José Antonio Meade, Mexico’s new finance minister, has ramped up the country’s two-year-old austerity drive in his 2017 budget, pledging spending cuts and a return to a primary surplus for the first time since 2008.
The 2017 cuts add up to almost 240bn pesos ($12.9bn), well above the 169bn pesos in belt-tightening already announced for this year, and cuts of 124bn pesos last year.
Mr Meade, who only took up the post on Wednesday after Luis Videgaray resigned over last week’s disastrous visit by Donald Trump, told reporters the spending cuts would come from state oil company Pemex, cuts in government personnel, and from slashing government operating costs by about a fifth.

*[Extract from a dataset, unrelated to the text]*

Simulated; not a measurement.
{"material": "amorphous SiO₂/largely crystalline HfO₂ with an oxide layer of Sc, at 10.9×10¹⁴ cations/cm²", "family": "thinner and thicker dipole layers between amorphous silica and largely crystalline hafnia", "design": {"dopant": "Sc", "codopant": null, "share": 50, "cations": 12}, "added_cations_1e14_per_cm2": {"Sc": 10.88}, "method": "Learned potentials made this structure. NEP89 quenched the two films, and PET-MAD relaxed them, and then, with every mass set to 25 u, melted the middle of the stack at 5000 K, held it at 3200 K for 4.5 ps, cooled it to 1400 K in 9 ps and then to 100 K, and relaxed it. r²SCAN at 500 eV (PAW, Γ point, dipole correction) then relaxed it for up to 12 steps, towards 0.12 eV/Å. Atoms tagged 0 stayed where the potentials put them, and those tagged 2 moved as one body. The undoped stacks' and crystalline oxides' values were calculated beforehand in the DFT code, with the same PAW files. A threshold shift is the vacuum step of a blank, which is the same stack with a layer of HfO₂, less this stack's. The blank's layer has as many cations as this one. What HSE06 adds to the blank is taken from a blank with eight. No cell was tested for whether bonds still join the silica to the hafnia.", "check_against_measurements": "At this dose the method failed its check. With La, Al and Y, mean shifts from the blank were 0.37 V off, where predicting no shift gives 0.29, though the three came out in the measured order. From the stack with no layer, which wasn't the check's zero, they were 0.20 V off. The measured values were interpolated or scaled from other doses, and the other elements and quantities are unchecked at this one. Measured with Sc alone, in other stacks: −0.05 V for a whole film of its oxide, with fixed charge taken out (Adachi et al., ECS Transactions 11(4), 157, 2007).", "limits": "There is no silicon channel, gate metal or fixed charge, and the layer was put at the interface by hand. The potentials have no explicit long-range electrostatics. PET-MAD's energies favour large dipoles more than r²SCAN's do, so it probably exaggerates differences between layers. The slab's free faces can set its gap. The melt's height is fixed by an assumed volume for each oxide, which the added thickness mostly repeats.", "note": "This is one small glass. Its step scatters from glass to glass by 0.6 to 1.2 V, depending on the layer, so only the mean of many is a prediction. A state's shares are as the DFT code divides it among the atoms, and another division would give other shares.", "zero_of_the_shifts": "The blank only adds HfO₂ to HfO₂, which should shift nothing, yet its vacuum step lies 0.41 ± 0.05 V from that of the stack with no layer, for an unknown cause. So the zero of these shifts is unsure by about that much, and those from the blank were mostly more negative than the measured ones. This layer's mean shift is negative from the blank and positive from the stack with no layer, so the calculation doesn't show which way it moves a threshold.", "threshold_shift_of_all_cells_V": {"mean": -0.152, "standard_error": 0.078, "cells": 127, "mean_from_the_stack_with_no_layer": 0.263}, "r2SCAN": {"vacuum_step_hafnia_less_silica_eV": -2.429, "slab_gap_eV": 3.301, "highest_filled_state_shares": {"Si": 0.04, "O": 0.93, "Hf": 0.0, "Sc": 0.02}, "lowest_empty_state_shares": {"Si": 0.0, "O": 0.39, "Hf": 0.61, "Sc": 0.0}, "threshold_shift_V": 0.703, "largest_force_left_eV_per_angstrom": 0.071, "dopants": {"Sc": {"effective_coordination_number": 5.3, "oxygen_bond_angstrom": 2.115, "share_of_its_oxygens_on_Si": 0.45, "share_of_its_oxygens_on_Hf": 0.53}}, "Si_O_Si_bridges": 40, "oxygens_on_one_Si": 16, "O_O_bonds": 0}, "structure_from_the_learned_potentials": {"cell_angstrom": [10.5, 10.5, 30.0], "elements": "Si Si O O O O Si Si O Si Si Si O O Si O O O O O Si Si Si O Si Si O O Si Si O Si O O O O O Si Si O O O O O O O O O O O Si O Si O O O Si O O O Si O O O O O O O O Si Si O O O O O O O O Hf Hf O Hf Hf O O Hf O O Hf Hf O O O Hf O O O O O O O Hf O O Hf Hf Hf Hf O O Hf Hf O O O Hf Hf O O O O O O Hf O O Hf Hf O O O O Hf O O Hf O O O Hf O Hf O O Sc Sc Sc O O Sc Sc O O O O Sc Sc O O Sc O Sc Sc O O O Sc O O O O Sc O", "tags": "010100010111011111010101011000001110111100011011101101011010000110011010122222112222222112211212121211111112222112212221112122121212211111221111111111111111111111111111111111", "positions_angstrom": [[0.085, 1.847, 6.419], [1.022, 8.114, 9.411], [5.733, 1.923, 9.082], [1.14, 1.98, 12.165], [9.48, 2.924, 5.788], [9.494, 8.159, 6.359], [8.336, 3.964, 6.415], [2.006, 8.72, 12.187], [6.788, 7.422, 6.129], [1.596, 1.111, 13.454], [6.851, 1.334, 10.118], [0.852, 6.669, 14.14], [6.843, 3.628, 5.84], [3.996, 5.956, 11.19], [4.571, 7.471, 11.259], [1.65, 10.014, 13.094], [6.059, 7.837, 11.719], [9.244, 9.442, 14.715], [8.656, 5.58, 6.31], [5.757, 4.969, 15.64], [0.212, 9.227, 6.71], [0.481, 3.416, 11.624], [4.4, 2.756, 8.687], [10.03, 3.907, 12.851], [8.275, 7.118, 6.791], [8.75, 7.1, 9.927], [1.38, 8.964, 10.737], [4.267, 8.167, 5.348], [3.259, 9.254, 6.098], [3.869, 7.798, 8.466], [1.657, 8.867, 5.987], [5.261, 3.991, 6.101], [5.652, 1.77, 13.955], [8.327, 5.854, 10.843], [3.946, 3.884, 12.745], [4.216, 2.88, 5.476], [3.609, 8.484, 12.117], [7.892, 10.172, 14.342], [7.075, 9.06, 11.458], [3.798, 3.471, 10.026], [1.594, 2.156, 5.87], [10.28, 0.24, 6.223], [2.362, 7.375, 8.894], [4.721, 8.04, 9.758], [3.034, 1.477, 14.173], [8.092, 7.309, 8.411], [8.308, 1.559, 9.444], [0.576, 1.3, 14.748], [6.846, 2.095, 11.564], [3.715, 9.208, 7.668], [7.014, 2.161, 13.166], [8.419, 8.469, 10.782], [5.203, 6.975, 6.027], [7.235, 7.293, 15.546], [8.313, 3.641, 7.995], [8.234, 1.242, 13.866], [6.008, 6.391, 14.809], [0.012, 2.103, 8.021], [10.368, 7.034, 9.697], [4.516, 6.73, 7.467], [3.172, 1.799, 6.147], [5.078, 5.465, 5.401], [3.427, 1.845, 7.758], [1.751, 4.405, 11.326], [10.085, 3.301, 10.238], [3.462, 0.288, 5.591], [4.916, 3.97, 7.714], [7.218, 9.63, 12.976], [6.573, 10.272, 10.485], [9.313, 2.744, 8.889], [3.392, 4.414, 11.331], [0.502, 9.185, 8.329], [0.595, 3.042, 16.833], [4.351, 4.292, 22.839], [1.875, 2.536, 24.597], [4.684, 6.041, 24.651], [9.933, 2.534, 24.652], [1.875, 6.039, 24.598], [4.662, 8.987, 17.333], [9.429, 5.918, 19.054], [3.241, 9.538, 23.124], [7.124, 9.54, 24.596], [5.829, 7.787, 24.226], [0.577, 4.284, 24.227], [4.351, 0.789, 22.84], [1.823, 7.789, 22.638], [0.576, 7.785, 24.226], [6.009, 3.042, 17.866], [2.684, 7.974, 19.047], [0.579, 0.784, 24.227], [8.492, 9.537, 23.124], [6.765, 10.237, 15.572], [5.332, 4.719, 19.676], [9.603, 0.786, 22.839], [4.512, 2.631, 19.163], [7.074, 7.785, 22.639], [0.6, 2.489, 19.926], [1.875, 9.537, 24.597], [9.929, 7.784, 19.695], [7.125, 6.04, 24.598], [8.506, 4.041, 18.932], [2.94, 9.573, 20.998], [7.099, 4.073, 20.508], [5.599, 0.693, 18.919], [8.266, 0.883, 18.822], [1.355, 7.878, 20.519], [1.693, 4.108, 20.54], [3.24, 6.041, 23.124], [5.826, 0.787, 24.226], [4.683, 9.538, 24.651], [7.121, 2.537, 24.596], [4.248, 9.569, 19.294], [9.236, 6.814, 16.014], [9.934, 6.035, 24.649], [1.824, 4.288, 22.641], [7.841, 6.313, 17.732], [8.49, 2.535, 23.125], [8.491, 6.036, 23.124], [4.681, 2.541, 24.652], [8.287, 9.598, 20.985], [3.048, 2.548, 21.026], [2.882, 4.127, 18.911], [9.601, 4.283, 22.84], [8.229, 2.456, 21.068], [3.241, 2.54, 23.124], [7.073, 0.787, 22.64], [0.532, 9.839, 20.196], [5.826, 4.289, 24.228], [9.467, 9.627, 18.805], [7.071, 4.289, 22.641], [7.918, 6.052, 20.787], [1.824, 0.79, 22.639], [9.602, 7.786, 22.837], [6.993, 8.021, 20.508], [3.086, 0.874, 18.97], [2.936, 6.051, 20.934], [7.013, 0.778, 20.505], [0.042, 5.871, 17.42], [4.352, 7.79, 22.838], [9.933, 9.535, 24.651], [1.774, 0.873, 20.506], [0.485, 5.681, 20.363], [3.882, 6.061, 19.131], [5.677, 9.548, 20.784], [0.118, 0.428, 17.583], [6.628, 1.227, 17.173], [6.436, 7.973, 17.303], [9.74, 2.288, 18.102], [7.497, 8.858, 18.694], [1.513, 5.324, 14.7], [4.569, 0.15, 15.052], [1.757, 4.776, 16.61], [1.023, 7.718, 15.423], [7.614, 3.575, 13.613], [4.619, 1.327, 16.451], [5.76, 2.454, 20.705], [3.186, 7.954, 16.268], [4.382, 3.33, 14.537], [3.07, 3.388, 16.044], [5.415, 7.435, 19.269], [8.344, 5.354, 12.761], [4.719, 7.4, 15.07], [9.36, 3.028, 14.803], [2.138, 1.651, 16.278], [1.444, 7.341, 12.81], [2.514, 9.951, 15.92], [6.597, 6.034, 13.384], [7.315, 4.343, 16.935], [3.214, 6.173, 17.232], [8.26, 2.412, 16.536], [9.718, 6.578, 13.975], [9.651, 8.535, 17.125], [0.356, 9.704, 15.844], [8.814, 4.807, 15.642]]}, "structure_after_r2SCAN": {"cell_angstrom": [10.5, 10.5, 30.0], "elements": "Si Si O O O O Si Si O Si Si Si O O Si O O O O O Si Si Si O Si Si O O Si Si O Si O O O O O Si Si O O O O O O O O O O O Si O Si O O O Si O O O Si O O O O O O O O Si Si O O O O O O O O Hf Hf O Hf Hf O O Hf O O Hf Hf O O O Hf O O O O O O O Hf O O Hf Hf Hf Hf O O Hf Hf O O O Hf Hf O O O O O O Hf O O Hf Hf O O O O Hf O O Hf O O O Hf O Hf O O Sc Sc Sc O O Sc Sc O O O O Sc Sc O O Sc O Sc Sc O O O Sc O O O O Sc O", "tags": "010100010111011111010101011000001110111100011011101101011010000110011010122222112222222112211212121211111112222112212221112122121212211111221111111111111111111111111111111111", "positions_angstrom": [[0.085, 1.847, 6.419], [1.038, 8.132, 9.394], [5.733, 1.923, 9.082], [1.174, 1.978, 12.008], [9.48, 2.924, 5.788], [9.494, 8.159, 6.359], [8.336, 3.964, 6.415], [2.083, 8.777, 12.049], [6.788, 7.422, 6.129], [1.598, 1.13, 13.308], [6.854, 1.292, 10.058], [0.849, 6.69, 13.813], [6.843, 3.628, 5.84], [3.996, 5.972, 11.167], [4.607, 7.466, 11.219], [1.679, 10.019, 13.012], [6.111, 7.793, 11.638], [9.167, 9.246, 14.446], [8.656, 5.58, 6.31], [5.637, 5.039, 15.401], [0.212, 9.227, 6.71], [0.517, 3.438, 11.535], [4.4, 2.756, 8.687], [10.071, 3.894, 12.771], [8.275, 7.118, 6.791], [8.781, 7.091, 9.898], [1.451, 9.093, 10.628], [4.267, 8.167, 5.348], [3.259, 9.254, 6.098], [3.869, 7.798, 8.466], [1.657, 8.867, 5.987], [5.261, 3.991, 6.101], [5.69, 1.752, 13.972], [8.339, 5.807, 10.739], [3.949, 3.886, 12.717], [4.216, 2.88, 5.476], [3.684, 8.55, 12.052], [7.853, 10.098, 14.163], [7.072, 9.043, 11.33], [3.806, 3.466, 10.026], [1.594, 2.156, 5.87], [10.28, 0.24, 6.223], [2.362, 7.375, 8.894], [4.745, 8.05, 9.731], [3.001, 1.52, 14.054], [8.092, 7.309, 8.411], [8.328, 1.556, 9.452], [0.514, 1.287, 14.546], [6.79, 1.977, 11.532], [3.715, 9.208, 7.668], [7.017, 2.1, 13.111], [8.464, 8.45, 10.777], [5.203, 6.975, 6.027], [7.157, 7.343, 15.054], [8.313, 3.641, 7.995], [8.24, 1.164, 13.794], [5.889, 6.386, 14.456], [0.012, 2.103, 8.021], [10.403, 7.048, 9.721], [4.516, 6.73, 7.467], [3.172, 1.799, 6.147], [5.078, 5.465, 5.401], [3.427, 1.845, 7.758], [1.768, 4.445, 11.285], [10.093, 3.352, 10.192], [3.462, 0.288, 5.591], [4.916, 3.97, 7.714], [7.088, 9.687, 12.823], [6.593, 10.208, 10.309], [9.313, 2.744, 8.889], [3.409, 4.428, 11.306], [0.502, 9.185, 8.329], [0.384, 3.185, 16.432], [4.2, 4.468, 22.361], [1.723, 2.713, 24.119], [4.532, 6.218, 24.173], [9.782, 2.711, 24.174], [1.723, 6.215, 24.12], [4.554, 9.202, 16.801], [9.3, 6.117, 18.608], [3.089, 9.715, 22.646], [6.972, 9.716, 24.118], [5.677, 7.964, 23.748], [0.425, 4.46, 23.748], [4.199, 0.966, 22.362], [1.672, 7.966, 22.16], [0.424, 7.962, 23.747], [6.013, 3.197, 17.533], [2.528, 8.143, 18.576], [0.428, 0.961, 23.749], [8.34, 9.714, 22.646], [6.782, 10.12, 15.461], [5.214, 4.933, 19.168], [9.452, 0.962, 22.361], [4.364, 2.782, 18.579], [6.922, 7.961, 22.16], [0.447, 2.667, 19.511], [1.723, 9.713, 24.119], [9.746, 7.95, 19.347], [6.974, 6.217, 24.12], [8.422, 4.237, 18.513], [2.864, 9.809, 20.502], [6.934, 4.233, 20.018], [5.433, 0.824, 18.504], [8.115, 1.042, 18.407], [1.205, 7.994, 20.06], [1.548, 4.27, 20.093], [3.088, 6.217, 22.646], [5.674, 0.964, 23.748], [4.531, 9.714, 24.173], [6.97, 2.713, 24.118], [4.155, 9.68, 18.84], [9.173, 7.015, 15.582], [9.782, 6.212, 24.171], [1.672, 4.464, 22.163], [7.757, 6.541, 17.3], [8.339, 2.711, 22.647], [8.339, 6.212, 22.646], [4.529, 2.718, 24.174], [8.146, 9.781, 20.522], [2.895, 2.695, 20.552], [2.719, 4.33, 18.492], [9.45, 4.46, 22.362], [8.064, 2.623, 20.593], [3.089, 2.716, 22.646], [6.922, 0.964, 22.162], [0.412, 9.971, 19.831], [5.674, 4.466, 23.749], [9.348, 9.794, 18.445], [6.919, 4.466, 22.163], [7.758, 6.214, 20.339], [1.672, 0.966, 22.161], [9.45, 7.963, 22.359], [6.87, 8.183, 20.008], [2.868, 1.093, 18.391], [2.815, 6.245, 20.5], [6.824, 0.949, 20.062], [-0.032, 6.041, 17.032], [4.2, 7.966, 22.359], [9.782, 9.712, 24.173], [1.646, 1.032, 20.006], [0.384, 5.878, 19.918], [3.767, 6.24, 18.704], [5.555, 9.695, 20.356], [0.066, 0.616, 17.286], [6.616, 1.392, 16.809], [6.377, 8.28, 16.696], [9.586, 2.467, 17.795], [7.378, 9.032, 18.236], [1.51, 5.368, 14.414], [4.419, 0.163, 14.982], [1.649, 4.865, 16.323], [0.988, 7.797, 15.066], [7.635, 3.515, 13.484], [4.557, 1.504, 16.243], [5.576, 2.639, 20.198], [3.055, 8.005, 15.87], [4.333, 3.278, 14.504], [2.972, 3.393, 16.013], [5.224, 7.696, 18.815], [8.296, 5.29, 12.63], [4.652, 7.446, 14.734], [9.443, 3.098, 14.63], [1.98, 1.662, 16.229], [1.524, 7.348, 12.531], [2.389, 10.048, 15.732], [6.442, 5.858, 13.08], [7.279, 4.531, 16.549], [3.118, 6.29, 16.826], [8.19, 2.579, 16.226], [9.732, 6.63, 13.598], [9.646, 8.677, 16.822], [0.317, 9.79, 15.522], [8.765, 4.987, 15.266]]}, "run_times": ["melt and quench of 2 cells with the learned potential PET-MAD, 64 runs (174 atoms): 2,165 to 7,647 s each on 4 vCPUs (AMD EPYC, Intel Xeon).", "r²SCAN relaxation, 128 runs (174 atoms): 92 to 1,336 s each on 16 vCPUs (AMD EPYC, Intel Xeon).", "HSE06 single point, 4 runs (174 atoms): 486 to 856 s each on 16 vCPUs (AMD EPYC, Intel Xeon)."]}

A hefty burden — about 100bn pesos — of the cuts will come from Pemex. Mr Meade, who only had about 30 hours to digest the package before presenting it to Congress, said Mexico’s oil production is expected to be 1.9m barrels per day, its lowest level in nearly 40 years.
The budget forecast growth of between 2 and 3 per cent for next year. The government and central bank have repeatedly pared their forecasts after a collapse in oil prices, a slow economic pick-up in the US, with which the Mexican economy is closely entwined, and weakness in the industrial sector that contributed to Mexico’s economy contracting in the second quarter for the first time since 2013.

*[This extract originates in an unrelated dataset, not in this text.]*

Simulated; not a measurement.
{"formula": "Hf2Ru3Ir3", "space_group": "Pmmm", "property": "orbital make-up of the electronic states", "method": {"name": "r²SCAN, with Löwdin's projections of the states", "program": "our DFT code", "known_error": "In our tests on 61 crystals, our DFT code and VASP agreed within 0.05 eV on a centre and 1 point on a share nine times in ten, but another choice of orbitals often changes a share by 10 to 60% of itself, and typically moves a centre by 0.1 eV, or by 0.3 for an early metal's d and 0.7 for a metal's p."}, "notes": ["Our DFT code projects the states on free atoms' orbitals, made orthogonal by Löwdin's method, and our own script averages over energy, so counts and shares are approximate.", "A shell's centre is the mean energy of the middle 80% of its filled states, over all its element's atoms, and its marks are the means around their 10% and 90% points. Its count includes its share of the bonds, so a formally empty shell has one too.", "Energies are from the Fermi level, and states are counted down to −12 eV, or −17 for Hf 5d. A shell may have gaps between its marks, so its centre is a mean and needn't be a level. Weight in a distant band can pull a mark far out, and the centre too.", "Densities of states are of both spins, and are converged to about 5%, except beside narrow peaks and in dips. Those at the Fermi level are averaged over about 0.1 eV, so beside a steep edge they take in its tail.", "The rest of the states lies in shells that aren't named, such as most elements' outer s, or in no orbital, as between the atoms. Most metals' empty p shells aren't projected on, so their neighbours' counts and shares take in part of that weight.", "These states are calculated without spin–orbit coupling, which would split Hf 5d and Ir 5d."], "structure": {"cell": {"a": 3.925, "b": 3.926, "c": 7.899}, "sites": [["Hf", "2q", 0, 0, 0.2505], ["Ru", "1b", 0.5, 0, 0], ["Ru", "1e", 0, 0.5, 0], ["Ru", "1g", 0, 0.5, 0.5], ["Ir", "1d", 0.5, 0, 0.5], ["Ir", "2t", 0.5, 0.5, 0.2497]], "relaxed_in": "r²SCAN", "starting_structure": "a calculated one from the Alexandria database"}, "values": {"filled_shells": {"Hf 5d": {"electrons_per_atom": 3.0, "centre_eV": -3.0, "lower_mark_eV": -5.5, "upper_mark_eV": -0.6}, "Ru 4d": {"electrons_per_atom": 7.3, "centre_eV": -2.39, "lower_mark_eV": -4.9, "upper_mark_eV": -0.5}, "Ir 5d": {"electrons_per_atom": 7.9, "centre_eV": -3.07, "lower_mark_eV": -5.2, "upper_mark_eV": -0.8}}, "states_at_the_fermi_level_per_eV_per_atom": 1.07, "mean_states_per_eV_per_atom_in_ranges_from_the_fermi_level": {"−1.5 to 0 eV": 1.25, "−0.3 to 0 eV": 1.03, "0 to 0.3 eV": 1.02, "0 to 1.5 eV": 0.59}, "shares_at_the_fermi_level_percent": {"Ru 4d": 44, "Ir 5d": 27, "Hf 5d": 15, "the rest": 14}, "states_at_the_fermi_level_per_eV_per_atom_of_its_element": {"Hf 5d": 0.62, "Ru 4d": 1.25, "Ir 5d": 0.78}}, "ground_state": {"method": "r²SCAN", "program": "our DFT code", "energy_above_hull_meV_per_atom": 103, "magnetic_order": "none"}, "notes_on_the_results": {"notes": ["Within 1.5 eV of the Fermi level the density of states, per eV and atom and averaged over about 0.1 eV, is highest (1.77) at the lower end of that range. Within 1.5 eV of the Fermi level it is lowest (0.36) at +0.90 eV."]}, "run_times": {"this_property": ["Our DFT code, r²SCAN single point with density of states (8 atoms, 405 k-points, 2,601-point k-mesh for the density of states): 14 s on 16 vCPUs (AMD EPYC)."]}}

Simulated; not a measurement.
{"formula": "V4O9", "space_group": "C2/m", "property": "infrared spectrum", "method": {"name": "r²SCAN+U (U = 1 eV on V), from the harmonic vibrations at Γ and the Born charges, with those charges from Berry phases, and with the electronic permittivity in PBEsol+U (U = 2.4 eV on V)", "program": "dft", "known_error": "In our tests of r²SCAN on 200 measured infrared and Raman lines of 41 crystals, half of the frequencies were within 1.6% and nine in ten within 7%, soft ones worst, but no intensity was compared with a measurement; none of those tests was on a magnet."}, "notes": ["By symmetry, the optical modes are 43Ag + 35Bg, seen in Raman spectra alone; and 34Au + 41Bu, seen in infrared spectra alone.", "Only a few kinds of bond are examined in naming a mode's motion, so it may also stretch others.", "The magnetic order has less symmetry than the atoms, and the modes are averaged over its domains, so any splitting that it causes is left out.", "The lines are at their harmonic, transverse frequencies. Stability away from Γ wasn't calculated. Intensities are areas, averaged over directions and for a mole of the formula as it's written. A relative one has the largest as 100, and is null where symmetry forbids the line. Brackets give the direction of the field that is absorbed. Only the main shares of the kinetic energy are given.", "The remaining notes are on the crystal's structure and ground state.", "r²SCAN+U can choose the wrong magnetic order, or give one to a crystal that really has none.", "A U can give moments to a compound with one d electron that really has none, as it does the metal SrVO₃, and VO₂, whose ions really pair.", "With a U, an order of the d orbitals can distort a crystal far more than it really does."], "caution": "Some of these results are doubtful; see the notes after them.", "values": {"infrared_active_lines": 75, "strongest_line_cm-1": 707, "its_intensity_km_per_mol": 2527, "total_intensity_km_per_mol": 14452, "highest_polar_longitudinal_frequency_cm-1": 1064, "lines": [{"frequency_cm-1": 34, "symmetry": "Bg", "relative_intensity": null, "raman_active": true, "kinetic_energy": "V 55%, O 45%"}, {"frequency_cm-1": 49, "symmetry": "Ag", "relative_intensity": null, "raman_active": true, "kinetic_energy": "V 58%, O 42%"}, {"frequency_cm-1": 60, "symmetry": "Au (∥ b)", "relative_intensity": 0, "raman_active": false, "kinetic_energy": "V 60%, O 40%"}, {"frequency_cm-1": 62, "symmetry": "Bu (⊥ b)", "relative_intensity": 0, "raman_active": false, "kinetic_energy": "V 58%, O 42%"}, {"frequency_cm-1": 64, "symmetry": "Bg", "relative_intensity": null, "raman_active": true, "kinetic_energy": "V 56%, O 44%"}, {"frequency_cm-1": 64, "symmetry": "Ag", "relative_intensity": null, "raman_active": true, "kinetic_energy": "V 57%, O 43%"}, {"frequency_cm-1": 94, "symmetry": "Ag", "relative_intensity": null, "raman_active": true, "kinetic_energy": "V 58%, O 42%"}, {"frequency_cm-1": 96, "symmetry": "Bg", "relative_intensity": null, "raman_active": true, "kinetic_energy": "O 57%, V 43%"}, {"frequency_cm-1": 98, "symmetry": "Au (∥ b)", "relative_intensity": 0, "raman_active": false, "kinetic_energy": "O 83%, V 17%"}, {"frequency_cm-1": 98, "symmetry": "Bu (⊥ b)", "relative_intensity": 0, "raman_active": false, "kinetic_energy": "O 50%, V 50%"}, {"frequency_cm-1": 102, "symmetry": "Au (∥ b)", "relative_intensity": 0, "raman_active": false, "kinetic_energy": "O 63%, V 37%"}, {"frequency_cm-1": 107, "symmetry": "Ag", "relative_intensity": null, "raman_active": true, "kinetic_energy":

Mr Meade, a widely respected technocrat who held the finance portfolio in 2011-12, is tasked with boosting growth while taming worrying rises in Mexico’s debt — something that has prompted sovereign ratings downgrades.
He highlighted a planned primary surplus equivalent to 0.4 per cent of gross domestic product and a public sector borrowing requirement of 2.9 per cent of GDP, which he said was on the way to achieving an official goal of 2.5 per cent by the end of President Enrique Peña Nieto’s term in 2018.
This is a responsible package that sends the signals that markets expect
– José Antonio Meade
“This is a responsible package that sends the signals that markets expect,” said Mr Meade, The budget also targets inflation of 3 per cent and an exchange rate of 18.2 to the dollar. The peso has slumped to historic lows in recent months, on uncertainty about timing of US rate increases and the US election, though the currency has since stabilised.
Mr Videgaray, the president’s closest aide, quit despite defending to the hilt the meeting he had engineered with the Republican candidate whose racist rhetoric and vow to build a border wall has outraged Mexicans.
Mr Trump on Wednesday claimed Mr Videgaray’s scalp as a trophy that proved “how well we did” on the Mexico trip. By Thursday, he had made an abrupt about-face on Twitter, lauding the “brilliant finance minister and wonderful man” he said Mexico had lost. “With Luis, Mexico and the United States would have made wonderful deals together — where both Mexico and the US would have benefited,” he tweeted.